* _WHAT YOU NEED TO DO_: Copy the data exactly from the line that contains "coupling | 5.83 |" through the line that contains "PBE0 | 6.12 |", keeping both end lines and leaving out everything else.

* _SOURCE MATERIAL_:
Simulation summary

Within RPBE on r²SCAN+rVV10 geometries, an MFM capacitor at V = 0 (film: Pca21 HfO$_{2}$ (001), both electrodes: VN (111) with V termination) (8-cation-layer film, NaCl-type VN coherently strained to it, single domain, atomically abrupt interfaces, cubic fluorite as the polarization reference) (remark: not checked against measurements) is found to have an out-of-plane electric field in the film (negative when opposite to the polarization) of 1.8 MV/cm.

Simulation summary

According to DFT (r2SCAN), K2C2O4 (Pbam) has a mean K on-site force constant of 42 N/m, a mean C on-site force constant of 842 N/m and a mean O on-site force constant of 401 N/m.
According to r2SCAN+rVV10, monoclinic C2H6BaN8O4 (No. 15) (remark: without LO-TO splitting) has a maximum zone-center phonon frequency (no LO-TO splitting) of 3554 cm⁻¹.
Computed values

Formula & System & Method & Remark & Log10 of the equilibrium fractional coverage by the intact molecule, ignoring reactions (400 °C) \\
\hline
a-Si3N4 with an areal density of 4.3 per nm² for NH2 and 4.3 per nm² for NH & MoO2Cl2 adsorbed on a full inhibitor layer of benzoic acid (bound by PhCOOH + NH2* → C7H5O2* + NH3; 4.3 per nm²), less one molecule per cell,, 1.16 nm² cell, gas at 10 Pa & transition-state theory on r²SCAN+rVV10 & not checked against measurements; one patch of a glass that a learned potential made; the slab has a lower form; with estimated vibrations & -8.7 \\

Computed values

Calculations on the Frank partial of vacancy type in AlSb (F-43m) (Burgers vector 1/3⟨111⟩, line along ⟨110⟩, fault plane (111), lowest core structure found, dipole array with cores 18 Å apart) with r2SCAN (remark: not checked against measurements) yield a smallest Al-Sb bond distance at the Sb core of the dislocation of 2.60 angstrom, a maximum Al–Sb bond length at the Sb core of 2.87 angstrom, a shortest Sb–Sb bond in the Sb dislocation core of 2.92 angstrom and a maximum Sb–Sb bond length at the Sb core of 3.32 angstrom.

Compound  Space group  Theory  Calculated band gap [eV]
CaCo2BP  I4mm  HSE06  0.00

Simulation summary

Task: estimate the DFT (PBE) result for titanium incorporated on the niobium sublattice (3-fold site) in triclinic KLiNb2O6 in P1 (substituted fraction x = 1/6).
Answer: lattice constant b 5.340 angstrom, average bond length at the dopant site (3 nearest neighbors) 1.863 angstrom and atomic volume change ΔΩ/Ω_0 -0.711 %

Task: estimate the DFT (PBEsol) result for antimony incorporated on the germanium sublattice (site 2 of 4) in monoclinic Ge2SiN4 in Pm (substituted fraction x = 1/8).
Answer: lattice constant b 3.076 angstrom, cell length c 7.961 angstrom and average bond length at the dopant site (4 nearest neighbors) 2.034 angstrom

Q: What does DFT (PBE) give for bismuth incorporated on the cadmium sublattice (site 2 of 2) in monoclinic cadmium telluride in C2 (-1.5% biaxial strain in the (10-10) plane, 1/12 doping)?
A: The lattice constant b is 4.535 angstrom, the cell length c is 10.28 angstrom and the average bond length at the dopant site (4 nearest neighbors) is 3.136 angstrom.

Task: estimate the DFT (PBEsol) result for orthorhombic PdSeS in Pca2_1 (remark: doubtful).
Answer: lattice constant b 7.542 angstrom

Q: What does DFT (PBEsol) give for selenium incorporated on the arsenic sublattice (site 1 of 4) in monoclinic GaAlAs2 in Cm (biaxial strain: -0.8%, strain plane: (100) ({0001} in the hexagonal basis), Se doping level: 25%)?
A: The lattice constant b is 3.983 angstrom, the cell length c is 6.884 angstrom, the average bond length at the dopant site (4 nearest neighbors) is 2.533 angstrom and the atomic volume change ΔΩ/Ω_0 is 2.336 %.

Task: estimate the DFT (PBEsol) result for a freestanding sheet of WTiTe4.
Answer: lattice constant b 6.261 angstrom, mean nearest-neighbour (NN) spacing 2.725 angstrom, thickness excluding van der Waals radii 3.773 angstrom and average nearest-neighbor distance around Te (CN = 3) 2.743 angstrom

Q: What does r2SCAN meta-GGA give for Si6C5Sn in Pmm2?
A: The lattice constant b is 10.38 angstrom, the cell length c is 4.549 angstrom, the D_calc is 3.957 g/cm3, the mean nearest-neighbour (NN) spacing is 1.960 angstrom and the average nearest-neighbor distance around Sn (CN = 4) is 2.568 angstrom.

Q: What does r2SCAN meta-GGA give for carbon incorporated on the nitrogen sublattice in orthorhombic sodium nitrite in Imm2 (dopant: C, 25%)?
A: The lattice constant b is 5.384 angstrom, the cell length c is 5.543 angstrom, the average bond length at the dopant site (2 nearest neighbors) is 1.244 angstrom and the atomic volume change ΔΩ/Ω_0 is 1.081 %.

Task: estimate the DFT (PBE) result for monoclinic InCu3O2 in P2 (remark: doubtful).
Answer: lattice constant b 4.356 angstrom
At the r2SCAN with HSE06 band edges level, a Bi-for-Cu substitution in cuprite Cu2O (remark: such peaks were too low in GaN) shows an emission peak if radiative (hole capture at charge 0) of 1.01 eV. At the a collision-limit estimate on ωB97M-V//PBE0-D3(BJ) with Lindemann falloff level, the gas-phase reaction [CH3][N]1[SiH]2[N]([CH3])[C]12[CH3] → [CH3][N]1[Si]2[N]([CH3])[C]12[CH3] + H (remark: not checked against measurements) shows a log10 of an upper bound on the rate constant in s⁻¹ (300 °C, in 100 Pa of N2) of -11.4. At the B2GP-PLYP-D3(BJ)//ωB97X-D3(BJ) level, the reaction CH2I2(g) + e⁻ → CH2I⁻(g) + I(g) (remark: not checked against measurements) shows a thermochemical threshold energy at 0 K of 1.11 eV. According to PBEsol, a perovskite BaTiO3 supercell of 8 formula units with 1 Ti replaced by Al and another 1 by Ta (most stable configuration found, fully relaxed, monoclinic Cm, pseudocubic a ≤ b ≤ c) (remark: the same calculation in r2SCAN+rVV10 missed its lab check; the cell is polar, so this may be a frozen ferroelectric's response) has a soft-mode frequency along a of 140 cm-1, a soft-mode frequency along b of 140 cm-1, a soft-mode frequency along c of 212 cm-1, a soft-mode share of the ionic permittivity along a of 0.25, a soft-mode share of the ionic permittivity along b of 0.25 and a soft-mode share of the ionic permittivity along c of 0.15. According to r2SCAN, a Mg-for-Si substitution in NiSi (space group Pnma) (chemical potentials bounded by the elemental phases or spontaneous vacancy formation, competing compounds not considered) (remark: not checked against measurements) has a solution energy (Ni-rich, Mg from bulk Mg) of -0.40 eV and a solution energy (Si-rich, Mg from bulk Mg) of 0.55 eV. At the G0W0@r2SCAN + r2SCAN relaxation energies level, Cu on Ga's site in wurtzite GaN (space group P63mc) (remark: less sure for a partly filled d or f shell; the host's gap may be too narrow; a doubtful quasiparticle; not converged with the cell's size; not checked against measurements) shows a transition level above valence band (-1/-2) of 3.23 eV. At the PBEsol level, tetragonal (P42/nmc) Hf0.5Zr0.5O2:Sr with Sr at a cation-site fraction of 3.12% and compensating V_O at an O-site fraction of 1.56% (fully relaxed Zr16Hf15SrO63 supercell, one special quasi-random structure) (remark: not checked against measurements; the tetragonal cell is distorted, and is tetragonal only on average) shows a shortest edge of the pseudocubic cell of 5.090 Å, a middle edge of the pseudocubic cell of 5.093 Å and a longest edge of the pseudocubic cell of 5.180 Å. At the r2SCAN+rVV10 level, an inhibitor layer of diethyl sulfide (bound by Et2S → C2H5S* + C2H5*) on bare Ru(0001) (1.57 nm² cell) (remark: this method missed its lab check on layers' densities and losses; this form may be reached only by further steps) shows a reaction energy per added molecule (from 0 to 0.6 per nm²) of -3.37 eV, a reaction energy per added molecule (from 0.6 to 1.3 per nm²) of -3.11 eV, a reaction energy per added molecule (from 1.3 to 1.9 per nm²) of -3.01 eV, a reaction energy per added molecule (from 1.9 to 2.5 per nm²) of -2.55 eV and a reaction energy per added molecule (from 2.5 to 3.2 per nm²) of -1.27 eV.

...

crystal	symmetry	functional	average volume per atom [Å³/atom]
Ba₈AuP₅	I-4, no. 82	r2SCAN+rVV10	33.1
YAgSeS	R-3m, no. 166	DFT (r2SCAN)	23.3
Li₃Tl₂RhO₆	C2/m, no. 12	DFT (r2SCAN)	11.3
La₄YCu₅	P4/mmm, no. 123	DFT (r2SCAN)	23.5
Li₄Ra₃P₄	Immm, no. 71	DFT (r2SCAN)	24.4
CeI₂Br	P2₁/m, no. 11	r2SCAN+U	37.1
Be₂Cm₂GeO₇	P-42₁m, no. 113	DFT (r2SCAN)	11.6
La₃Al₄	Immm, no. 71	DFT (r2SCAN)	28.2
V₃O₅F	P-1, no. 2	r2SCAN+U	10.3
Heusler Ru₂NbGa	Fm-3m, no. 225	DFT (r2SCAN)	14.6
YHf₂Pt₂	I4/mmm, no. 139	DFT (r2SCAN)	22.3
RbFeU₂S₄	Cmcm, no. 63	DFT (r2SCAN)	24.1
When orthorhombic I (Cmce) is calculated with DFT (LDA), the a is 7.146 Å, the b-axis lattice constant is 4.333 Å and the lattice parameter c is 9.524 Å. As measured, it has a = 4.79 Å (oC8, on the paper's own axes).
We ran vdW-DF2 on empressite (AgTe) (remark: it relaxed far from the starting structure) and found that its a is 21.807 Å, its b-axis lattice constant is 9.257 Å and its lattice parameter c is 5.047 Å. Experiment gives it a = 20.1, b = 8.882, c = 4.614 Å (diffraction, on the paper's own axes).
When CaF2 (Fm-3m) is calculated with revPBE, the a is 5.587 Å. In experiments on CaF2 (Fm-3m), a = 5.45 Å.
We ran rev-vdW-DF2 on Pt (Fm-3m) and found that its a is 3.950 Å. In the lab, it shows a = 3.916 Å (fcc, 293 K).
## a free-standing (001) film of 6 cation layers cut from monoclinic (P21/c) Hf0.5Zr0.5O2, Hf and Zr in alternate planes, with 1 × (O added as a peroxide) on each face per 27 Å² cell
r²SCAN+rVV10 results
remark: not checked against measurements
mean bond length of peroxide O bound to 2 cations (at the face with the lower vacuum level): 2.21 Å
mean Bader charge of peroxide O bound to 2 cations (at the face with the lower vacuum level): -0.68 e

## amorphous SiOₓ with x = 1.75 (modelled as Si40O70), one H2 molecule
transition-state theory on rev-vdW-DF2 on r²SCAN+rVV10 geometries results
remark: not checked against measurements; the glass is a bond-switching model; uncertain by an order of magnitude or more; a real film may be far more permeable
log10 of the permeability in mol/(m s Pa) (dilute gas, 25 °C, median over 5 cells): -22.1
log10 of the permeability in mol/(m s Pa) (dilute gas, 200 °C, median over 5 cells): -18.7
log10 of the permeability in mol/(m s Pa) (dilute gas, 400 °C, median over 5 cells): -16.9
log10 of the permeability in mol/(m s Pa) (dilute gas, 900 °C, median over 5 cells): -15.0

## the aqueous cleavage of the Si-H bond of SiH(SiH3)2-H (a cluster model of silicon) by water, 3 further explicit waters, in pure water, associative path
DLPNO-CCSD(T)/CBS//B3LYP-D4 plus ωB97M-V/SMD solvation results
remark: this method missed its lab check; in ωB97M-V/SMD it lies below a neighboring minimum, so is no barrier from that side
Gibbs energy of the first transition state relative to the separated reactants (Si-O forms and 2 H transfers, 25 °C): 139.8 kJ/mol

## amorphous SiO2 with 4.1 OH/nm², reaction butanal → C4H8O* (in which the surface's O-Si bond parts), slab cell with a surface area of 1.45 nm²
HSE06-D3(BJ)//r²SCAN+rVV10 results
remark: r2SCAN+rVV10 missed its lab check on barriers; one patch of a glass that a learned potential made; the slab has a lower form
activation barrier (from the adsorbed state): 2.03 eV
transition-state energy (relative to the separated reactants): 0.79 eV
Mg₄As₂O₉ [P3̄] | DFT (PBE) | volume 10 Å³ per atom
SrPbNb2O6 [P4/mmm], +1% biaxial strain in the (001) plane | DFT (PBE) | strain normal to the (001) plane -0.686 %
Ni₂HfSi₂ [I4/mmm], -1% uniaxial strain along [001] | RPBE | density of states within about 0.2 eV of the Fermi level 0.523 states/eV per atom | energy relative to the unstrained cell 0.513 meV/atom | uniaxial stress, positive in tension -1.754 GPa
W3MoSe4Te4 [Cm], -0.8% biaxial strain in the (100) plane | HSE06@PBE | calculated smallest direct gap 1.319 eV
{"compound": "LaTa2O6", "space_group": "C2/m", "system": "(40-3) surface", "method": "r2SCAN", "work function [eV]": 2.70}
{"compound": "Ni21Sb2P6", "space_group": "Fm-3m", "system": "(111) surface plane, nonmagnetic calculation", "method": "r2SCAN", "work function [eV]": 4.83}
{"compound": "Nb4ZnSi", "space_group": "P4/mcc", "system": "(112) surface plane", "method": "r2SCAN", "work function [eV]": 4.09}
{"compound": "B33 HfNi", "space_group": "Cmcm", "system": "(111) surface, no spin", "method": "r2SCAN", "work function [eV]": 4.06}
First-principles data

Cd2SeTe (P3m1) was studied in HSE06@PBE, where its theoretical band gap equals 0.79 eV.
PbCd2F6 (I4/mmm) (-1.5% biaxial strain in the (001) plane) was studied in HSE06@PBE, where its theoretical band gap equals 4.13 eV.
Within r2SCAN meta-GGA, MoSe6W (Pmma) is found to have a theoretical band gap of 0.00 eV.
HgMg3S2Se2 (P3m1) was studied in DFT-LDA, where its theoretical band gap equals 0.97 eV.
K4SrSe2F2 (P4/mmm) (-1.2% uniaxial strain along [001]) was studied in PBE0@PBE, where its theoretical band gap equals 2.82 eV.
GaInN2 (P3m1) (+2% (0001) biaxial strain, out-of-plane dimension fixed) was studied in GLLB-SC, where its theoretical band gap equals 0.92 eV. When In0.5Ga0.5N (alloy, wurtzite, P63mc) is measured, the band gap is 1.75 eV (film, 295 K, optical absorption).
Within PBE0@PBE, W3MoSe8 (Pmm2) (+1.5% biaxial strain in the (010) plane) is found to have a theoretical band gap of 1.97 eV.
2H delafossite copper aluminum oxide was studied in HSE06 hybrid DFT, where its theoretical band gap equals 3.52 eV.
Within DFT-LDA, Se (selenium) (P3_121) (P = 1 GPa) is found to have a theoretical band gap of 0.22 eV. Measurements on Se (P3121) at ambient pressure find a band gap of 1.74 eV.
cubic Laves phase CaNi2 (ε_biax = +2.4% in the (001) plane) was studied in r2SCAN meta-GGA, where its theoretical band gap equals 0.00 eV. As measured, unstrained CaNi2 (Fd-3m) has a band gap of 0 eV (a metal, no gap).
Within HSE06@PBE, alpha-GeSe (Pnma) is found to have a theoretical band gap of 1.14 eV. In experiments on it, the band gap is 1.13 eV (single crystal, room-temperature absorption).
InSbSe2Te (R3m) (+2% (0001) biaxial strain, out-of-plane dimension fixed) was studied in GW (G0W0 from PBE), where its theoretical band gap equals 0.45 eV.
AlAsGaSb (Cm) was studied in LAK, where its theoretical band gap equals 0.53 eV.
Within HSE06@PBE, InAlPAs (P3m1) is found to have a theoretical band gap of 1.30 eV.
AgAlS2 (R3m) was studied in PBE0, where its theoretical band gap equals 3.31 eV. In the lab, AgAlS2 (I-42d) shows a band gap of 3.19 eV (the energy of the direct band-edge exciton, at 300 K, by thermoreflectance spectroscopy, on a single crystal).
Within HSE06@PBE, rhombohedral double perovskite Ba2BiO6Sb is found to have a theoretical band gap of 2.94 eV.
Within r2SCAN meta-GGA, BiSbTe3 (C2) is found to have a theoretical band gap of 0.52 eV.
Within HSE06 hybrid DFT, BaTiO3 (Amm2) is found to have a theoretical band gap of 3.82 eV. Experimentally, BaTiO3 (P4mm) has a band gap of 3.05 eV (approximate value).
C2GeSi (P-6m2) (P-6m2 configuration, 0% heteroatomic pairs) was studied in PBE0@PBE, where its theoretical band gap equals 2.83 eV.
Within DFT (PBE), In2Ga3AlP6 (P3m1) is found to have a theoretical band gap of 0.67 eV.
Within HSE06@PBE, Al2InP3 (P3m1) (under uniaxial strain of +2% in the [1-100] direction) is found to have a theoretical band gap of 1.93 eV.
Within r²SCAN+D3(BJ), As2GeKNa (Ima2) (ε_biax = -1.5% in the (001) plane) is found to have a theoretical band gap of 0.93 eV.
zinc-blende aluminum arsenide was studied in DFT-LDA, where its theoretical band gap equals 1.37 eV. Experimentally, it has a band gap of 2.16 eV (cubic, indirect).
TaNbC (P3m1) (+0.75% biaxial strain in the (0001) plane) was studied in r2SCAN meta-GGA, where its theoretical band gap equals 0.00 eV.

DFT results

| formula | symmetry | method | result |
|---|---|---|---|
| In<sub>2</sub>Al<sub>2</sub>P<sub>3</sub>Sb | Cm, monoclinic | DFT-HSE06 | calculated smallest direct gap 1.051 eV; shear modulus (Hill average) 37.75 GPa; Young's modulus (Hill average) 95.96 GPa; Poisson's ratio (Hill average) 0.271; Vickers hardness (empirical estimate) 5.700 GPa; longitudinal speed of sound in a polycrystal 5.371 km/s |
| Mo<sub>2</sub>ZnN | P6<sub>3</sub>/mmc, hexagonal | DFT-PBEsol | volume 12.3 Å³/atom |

==

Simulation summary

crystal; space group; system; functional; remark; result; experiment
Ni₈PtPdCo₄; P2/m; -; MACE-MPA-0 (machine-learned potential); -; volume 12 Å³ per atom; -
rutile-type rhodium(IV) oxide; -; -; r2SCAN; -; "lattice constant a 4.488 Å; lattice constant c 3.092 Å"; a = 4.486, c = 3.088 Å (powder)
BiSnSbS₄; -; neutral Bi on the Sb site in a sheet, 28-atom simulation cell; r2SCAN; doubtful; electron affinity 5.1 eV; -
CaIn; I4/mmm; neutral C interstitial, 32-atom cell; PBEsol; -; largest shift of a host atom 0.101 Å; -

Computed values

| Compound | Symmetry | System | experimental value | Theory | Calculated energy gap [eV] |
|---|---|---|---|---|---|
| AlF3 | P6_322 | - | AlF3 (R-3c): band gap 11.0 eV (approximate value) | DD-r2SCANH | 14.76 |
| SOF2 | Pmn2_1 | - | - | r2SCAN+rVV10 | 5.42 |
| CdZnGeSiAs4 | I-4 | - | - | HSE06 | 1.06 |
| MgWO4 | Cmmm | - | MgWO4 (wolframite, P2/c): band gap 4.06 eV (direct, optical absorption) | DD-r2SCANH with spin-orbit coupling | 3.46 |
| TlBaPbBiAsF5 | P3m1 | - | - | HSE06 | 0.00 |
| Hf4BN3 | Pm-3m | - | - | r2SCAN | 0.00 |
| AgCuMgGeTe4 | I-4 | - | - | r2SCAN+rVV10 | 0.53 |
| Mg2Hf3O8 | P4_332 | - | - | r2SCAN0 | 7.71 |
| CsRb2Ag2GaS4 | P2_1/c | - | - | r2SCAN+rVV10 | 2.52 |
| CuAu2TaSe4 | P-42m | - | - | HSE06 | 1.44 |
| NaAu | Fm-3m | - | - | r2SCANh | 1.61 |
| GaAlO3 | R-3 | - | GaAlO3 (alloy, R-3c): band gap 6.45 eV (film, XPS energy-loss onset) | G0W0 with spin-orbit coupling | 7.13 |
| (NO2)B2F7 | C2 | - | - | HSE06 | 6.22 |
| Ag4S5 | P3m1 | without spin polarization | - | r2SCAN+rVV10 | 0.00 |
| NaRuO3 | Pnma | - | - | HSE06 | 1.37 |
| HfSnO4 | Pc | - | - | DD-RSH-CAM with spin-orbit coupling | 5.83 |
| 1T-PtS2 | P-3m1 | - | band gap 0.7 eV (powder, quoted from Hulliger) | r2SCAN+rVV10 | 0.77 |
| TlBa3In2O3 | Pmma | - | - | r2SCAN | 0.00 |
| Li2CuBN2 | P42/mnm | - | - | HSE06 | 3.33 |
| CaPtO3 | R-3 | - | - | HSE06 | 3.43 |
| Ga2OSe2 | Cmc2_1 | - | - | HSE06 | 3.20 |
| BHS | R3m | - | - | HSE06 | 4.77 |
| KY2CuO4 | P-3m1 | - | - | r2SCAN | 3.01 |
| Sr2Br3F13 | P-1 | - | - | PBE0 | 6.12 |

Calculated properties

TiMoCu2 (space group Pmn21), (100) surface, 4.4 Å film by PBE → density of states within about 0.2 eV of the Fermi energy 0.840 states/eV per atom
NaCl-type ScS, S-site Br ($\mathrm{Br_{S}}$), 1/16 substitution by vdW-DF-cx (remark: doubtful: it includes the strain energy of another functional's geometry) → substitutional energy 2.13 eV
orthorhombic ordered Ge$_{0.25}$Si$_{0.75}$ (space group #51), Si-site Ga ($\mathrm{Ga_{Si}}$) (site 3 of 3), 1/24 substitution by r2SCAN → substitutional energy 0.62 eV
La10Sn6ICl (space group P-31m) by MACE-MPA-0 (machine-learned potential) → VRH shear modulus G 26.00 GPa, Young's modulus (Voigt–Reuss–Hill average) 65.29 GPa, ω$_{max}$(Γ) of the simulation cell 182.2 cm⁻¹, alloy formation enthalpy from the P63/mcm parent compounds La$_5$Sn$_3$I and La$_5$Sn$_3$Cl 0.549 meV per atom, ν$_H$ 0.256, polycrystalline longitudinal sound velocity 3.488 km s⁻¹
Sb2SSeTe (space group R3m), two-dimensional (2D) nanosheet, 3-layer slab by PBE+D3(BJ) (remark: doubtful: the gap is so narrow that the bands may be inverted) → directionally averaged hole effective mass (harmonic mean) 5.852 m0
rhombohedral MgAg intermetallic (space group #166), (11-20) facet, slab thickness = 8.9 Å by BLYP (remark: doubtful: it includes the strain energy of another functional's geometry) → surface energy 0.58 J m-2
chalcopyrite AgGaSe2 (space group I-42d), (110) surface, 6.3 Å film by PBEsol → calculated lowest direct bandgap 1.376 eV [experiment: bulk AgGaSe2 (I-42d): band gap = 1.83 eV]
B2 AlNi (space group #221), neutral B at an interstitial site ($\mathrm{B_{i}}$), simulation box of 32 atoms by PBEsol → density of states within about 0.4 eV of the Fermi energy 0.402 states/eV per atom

* _RESULT OF THE TASK_:
| HfSnO4 | Pc | - | - | DD-RSH-CAM with spin-orbit coupling | 5.83 |
| 1T-PtS2 | P-3m1 | - | band gap 0.7 eV (powder, quoted from Hulliger) | r2SCAN+rVV10 | 0.77 |
| TlBa3In2O3 | Pmma | - | - | r2SCAN | 0.00 |
| Li2CuBN2 | P42/mnm | - | - | HSE06 | 3.33 |
| CaPtO3 | R-3 | - | - | HSE06 | 3.43 |
| Ga2OSe2 | Cmc2_1 | - | - | HSE06 | 3.20 |
| BHS | R3m | - | - | HSE06 | 4.77 |
| KY2CuO4 | P-3m1 | - | - | r2SCAN | 3.01 |
| Sr2Br3F13 | P-1 | - | - | PBE0 | 6.12 |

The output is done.